Matthews, the founder of hedge fund Ram Partners LP, and Miami-based investor Marcelo Lima compiled separate lists of topics suggested by readers on their Web sites. Their questions cover the firm’s 20 percent stake in Moody’s parent company, an investment in Chinese rechargeable-battery maker BYD Co., and Berkshire’s reliance on Ajit Jain at its reinsurance operation.

‘Sign of Respect’

“He’s the world’s most accomplished investor,” Lima said. “I think it’s a sign of respect to scrutinize his record and ask new, tough questions and engage him on these things.”

Known as the “Oracle of Omaha,” Buffett has grown into a cult figure among investors who admire him as much for his homespun aphorisms as for his stock-picking savvy.

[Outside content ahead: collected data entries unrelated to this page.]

Neural-network predictions for materials that may not exist

* NbIr₃(111) on top of Si₂CN₄(100): ML-r²SCAN+rVV10 (remark: this method failed a lab check) ideal work of separation (W_sep) 2.23 J/m²
* NaLiSrMgF6 [P21]: ML-r2SCAN effective hole mass 12.0 m₀
* MgCuO2 [R-3m]: ML-r²SCAN+U+rVV10 bulk modulus K 165 GPa
* Ti2AlCu3SiIr [P21/c]: ML-r²SCAN+rVV10 bulk modulus K 179 GPa
* BaY₂Zn₆ [No. 191]: ML-r2SCAN predicted bandgap energy 0.00 eV
* amorphous Al85Si15 oxynitride with 12% N: ML-HSE06 (remark: a learned potential made the glass) predicted bandgap with tail states 4.50 eV
* CaZnPF [P4/nmm], (110) surface, from the bulk band edges: ML-r2SCAN ionization potential 3.95 eV
* CaNiAlSi₂ [No. 131]: ML-PBEsol predicted bandgap energy 0.00 eV
* amorphous arsenic-sulfur (23 at.% As and 77 at.% S): ML-r²SCAN+rVV10 (remark: a learned potential made the glass) density ρ 2.59 g/cm³
* InFeSb₆ [No. 12]: ML-r²SCAN+rVV10 Drude plasma energy ħΩ_p 1.68 eV
* ZnS [No. 225], Znᵢ diffusion, ion charge: 2, path: the easiest: ML-r²SCAN+rVV10 on a learned potential's paths activation energy for migration 0.45 eV
* (10-10)-oriented CaIn₂P₂ surface [No. 194]: an ML model of the study of adsorption in HSE06 (starting from r²SCAN's structures) CO adsorption energy (HSE06) -0.32 eV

He told the audience last year that a commitment from Berkshire was good even if Federal Reserve Chairman Ben S. Bernanke “runs off to South America with Paris Hilton.”

Visitors from 43 countries will fill the arena and the overflow rooms at Omaha’s Qwest Center, and students from 45 universities have been invited to watch from a ballroom in the Omaha Hilton across the street.

Investors in years past queued up in front of the arena before midnight to be first to put a question to Buffett. Attendees still have a chance to ask unscreened questions, though under a second change in policy, they will be picked by lottery instead of the speed at which they can sprint to the microphone once the arena’s doors open.

Not So Fast

“At age 78, I’ve concluded that speed afoot is a ridiculously overrated talent,” Buffett wrote in the program for this year’s meeting.

The three reporters -- Carol Loomis from Fortune magazine, Andrew Ross Sorkin of the New York Times and CNBC’s Becky Quick -- took questions via e-mail and are under instruction from Buffett to ask only about Berkshire.

Tom Russo, a partner at Gardner Russo & Gardner who has attended every meeting since 1986, said he favored the changes, though he found reason to appreciate the repetition of investor questions and Buffett’s answers from meeting to meeting about holding stocks for years and buying companies with durable advantages over competitors.

“It’s kind of like doing your beatitudes,” said Russo, whose largest holding is Berkshire shares. “It’s amazing how constant his message has been over periods of time when entire sectors have come and gone. He didn’t bend or yield to the times. And that, I think, is a message of its own.”